[Problem description] The entries are given below. Output each one unchanged.

[Records supplied Boundary: Start]

First-principles data

compound, space group, system, method, remark, calculated minimum direct band gap [eV], observed
Al3SbAs2, P3m1, +2.25% shear strain between [11-20] and [1-100], GW (G0W0@LDA), -, 0.880, -
GeHf3O8, Pmmm, -, PBEsol, -, 1.599, -
ilmenite-type TiCdO3, -, -, HSE06, -, 4.790, "TiCdO3 (R-3): band gap 4.03 eV (film, 174.85 nm, UV-Vis transmission)"
CsRbZrCl6, F-43m, -, PW91, -, 3.660, -
Ga2InScO6, P-3m1, -, PBEsol, -, 2.356, -
Lu2Ge2O5, P-3m1, at 8 GPa, PBE0@PBE, -, 2.309, -
α-CdSO4, Pmn2_1, -, PBE0@PBE, -, 5.902, -
InBN2, C2/m, -, rev-vdW-DF2, doubtful: the gap is so narrow that the bands may be crossed or inverted, 0.077, -
GeZn2O3, P3m1, on the lattice of CdZn2O3, r²SCAN, -, 1.404, -
ordered In0.75Al0.25As, Cm, -1.5% biaxial strain in the (001) plane, HSE06@PBE, -, 0.900, -
otavite (CdCO3), R-3c, -3.6% biaxial strain in the (10-10) plane, HSE06@PBE, -, 5.366, -
AlMgPO5, P2_1/c, +3.38% shear strain between [010] and [001], HSE06, -, 7.034, -
Ti2SnBaO6, P4/mmm, -, r²SCAN, -, 1.773, -
vacancy-ordered double perovskite Cs2PtCl6, Fm-3m, +0.75% biaxial strain in the (001) plane, HSE06@PBE, -, 3.412, unstrained Cs2PtCl6 (Fm-3m): optical gap 2.16 eV (powder)
SnRbCsI6, F-43m, -, HSE03, -, 0.495, -
C3Si, P3m1, -, PBE, -, 3.331, -
ordered Cs0.5Li0.5PbCl3, P4/mmm, -, PBE, -, 2.208, -
willemite-II Si3N4, -, at 10 GPa, r²SCAN, -, 4.979, "Si3N4 (c (cubic), Fd-3m) at ambient pressure: band gap 4.8 eV"
SnHfS4, P3m1, -, HSE06, -, 2.642, -
ordered Hf0.5Zr0.5S0.75Se1.25, P3m1, -, r²SCAN, -, 1.227, -
Mg3P2, P-3m1, +0.5% biaxial strain in the (0001) plane, PBE0@PBE, -, 3.137, unstrained Mg3P2 (Ia-3): band gap 1.6 eV (approximate value)
ordered ZnS0.5Se0.5, P3m1, -, mBJ, "doubtful: the pseudopotential, basis or grid may have caused an error", 3.013, -
ScAlN2, C2/m, +4.5% shear strain between [010] and [100], HSEsol, -, 2.813, -
Zn3CaO4, Amm2, -2% biaxial strain in the (010) plane, LDA, -, 1.528, -
SnSO4, -, sheet, HSE06@PBE, -, 5.584, -
ordered Ba0.5Sr0.5TiO3, I4mm, "+2% uniaxial strain along [100], other dimensions held", PBE, -, 1.796, "Ba0.5Sr0.5TiO3 (alloy, Pm-3m): smallest direct gap 3.96 eV (film, optical transmittance)"
ordered GaTe0.25Se0.5S0.25, P3m1, -, PBE0@PBE, -, 1.698, -
ordered Mg0.75Cd0.25F2, C2/m, on the lattice of Mg3ZnF8, PBE, -, 5.446, -
GeSc2Te4, I-4m2, -, GLLB-SC, -, 0.945, -
SnSSe, C2, -, HSEsol, -, 1.234, -
stannite HgCu2GeS4, I-42m, -, revTPSS, doubtful: the gap is so narrow that the bands may be crossed or inverted, 0.126, "HgCu2GeS4 (high-temperature orthorhombic, Pmn21): band gap 1.6 eV"
ordered Hg0.5Zn0.5S, P3m1, +1% biaxial strain in the (10-10) plane, TASK, -, 1.590, -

[Records supplied Boundary: End]

[Response area]
First-principles data

compound, space group, system, method, remark, calculated minimum direct band gap [eV], observed
Al3SbAs2, P3m1, +2.25% shear strain between [11-20] and [1-100], GW (G0W0@LDA), -, 0.880, -
GeHf3O8, Pmmm, -, PBEsol, -, 1.599, -
ilmenite-type TiCdO3, -, -, HSE06, -, 4.790, "TiCdO3 (R-3): band gap 4.03 eV (film, 174.85 nm, UV-Vis transmission)"
CsRbZrCl6, F-43m, -, PW91, -, 3.660, -
Ga2InScO6, P-3m1, -, PBEsol, -, 2.356, -
Lu2Ge2O5, P-3m1, at 8 GPa, PBE0@PBE, -, 2.309, -
α-CdSO4, Pmn2_1, -, PBE0@PBE, -, 5.902, -
InBN2, C2/m, -, rev-vdW-DF2, doubtful: the gap is so narrow that the bands may be crossed or inverted, 0.077, -
GeZn2O3, P3m1, on the lattice of CdZn2O3, r²SCAN, -, 1.404, -
ordered In0.75Al0.25As, Cm, -1.5% biaxial strain in the (001) plane, HSE06@PBE, -, 0.900, -
otavite (CdCO3), R-3c, -3.6% biaxial strain in the (10-10) plane, HSE06@PBE, -, 5.366, -
AlMgPO5, P2_1/c, +3.38% shear strain between [010] and [001], HSE06, -, 7.034, -
Ti2SnBaO6, P4/mmm, -, r²SCAN, -, 1.773, -
vacancy-ordered double perovskite Cs2PtCl6, Fm-3m, +0.75% biaxial strain in the (001) plane, HSE06@PBE, -, 3.412, unstrained Cs2PtCl6 (Fm-3m): optical gap 2.16 eV (powder)
SnRbCsI6, F-43m, -, HSE03, -, 0.495, -
C3Si, P3m1, -, PBE, -, 3.331, -
ordered Cs0.5Li0.5PbCl3, P4/mmm, -, PBE, -, 2.208, -
willemite-II Si3N4, -, at 10 GPa, r²SCAN, -, 4.979, "Si3N4 (c (cubic), Fd-3m) at ambient pressure: band gap 4.8 eV"
SnHfS4, P3m1, -, HSE06, -, 2.642, -
ordered Hf0.5Zr0.5S0.75Se1.25, P3m1, -, r²SCAN, -, 1.227, -
Mg3P2, P-3m1, +0.5% biaxial strain in the (0001) plane, PBE0@PBE, -, 3.137, unstrained Mg3P2 (Ia-3): band gap 1.6 eV (approximate value)
ordered ZnS0.5Se0.5, P3m1, -, mBJ, "doubtful: the pseudopotential, basis or grid may have caused an error", 3.013, -
ScAlN2, C2/m, +4.5% shear strain between [010] and [100], HSEsol, -, 2.813, -
Zn3CaO4, Amm2, -2% biaxial strain in the (010) plane, LDA, -, 1.528, -
SnSO4, -, sheet, HSE06@PBE, -, 5.584, -
ordered Ba0.5Sr0.5TiO3, I4mm, "+2% uniaxial strain along [100], other dimensions held", PBE, -, 1.796, "Ba0.5Sr0.5TiO3 (alloy, Pm-3m): smallest direct gap 3.96 eV (film, optical transmittance)"
ordered GaTe0.25Se0.5S0.25, P3m1, -, PBE0@PBE, -, 1.698, -
ordered Mg0.75Cd0.25F2, C2/m, on the lattice of Mg3ZnF8, PBE, -, 5.446, -
GeSc2Te4, I-4m2, -, GLLB-SC, -, 0.945, -
SnSSe, C2, -, HSEsol, -, 1.234, -
stannite HgCu2GeS4, I-42m, -, revTPSS, doubtful: the gap is so narrow that the bands may be crossed or inverted, 0.126, "HgCu2GeS4 (high-temperature orthorhombic, Pmn21): band gap 1.6 eV"
ordered Hg0.5Zn0.5S, P3m1, +1% biaxial strain in the (10-10) plane, TASK, -, 1.590, -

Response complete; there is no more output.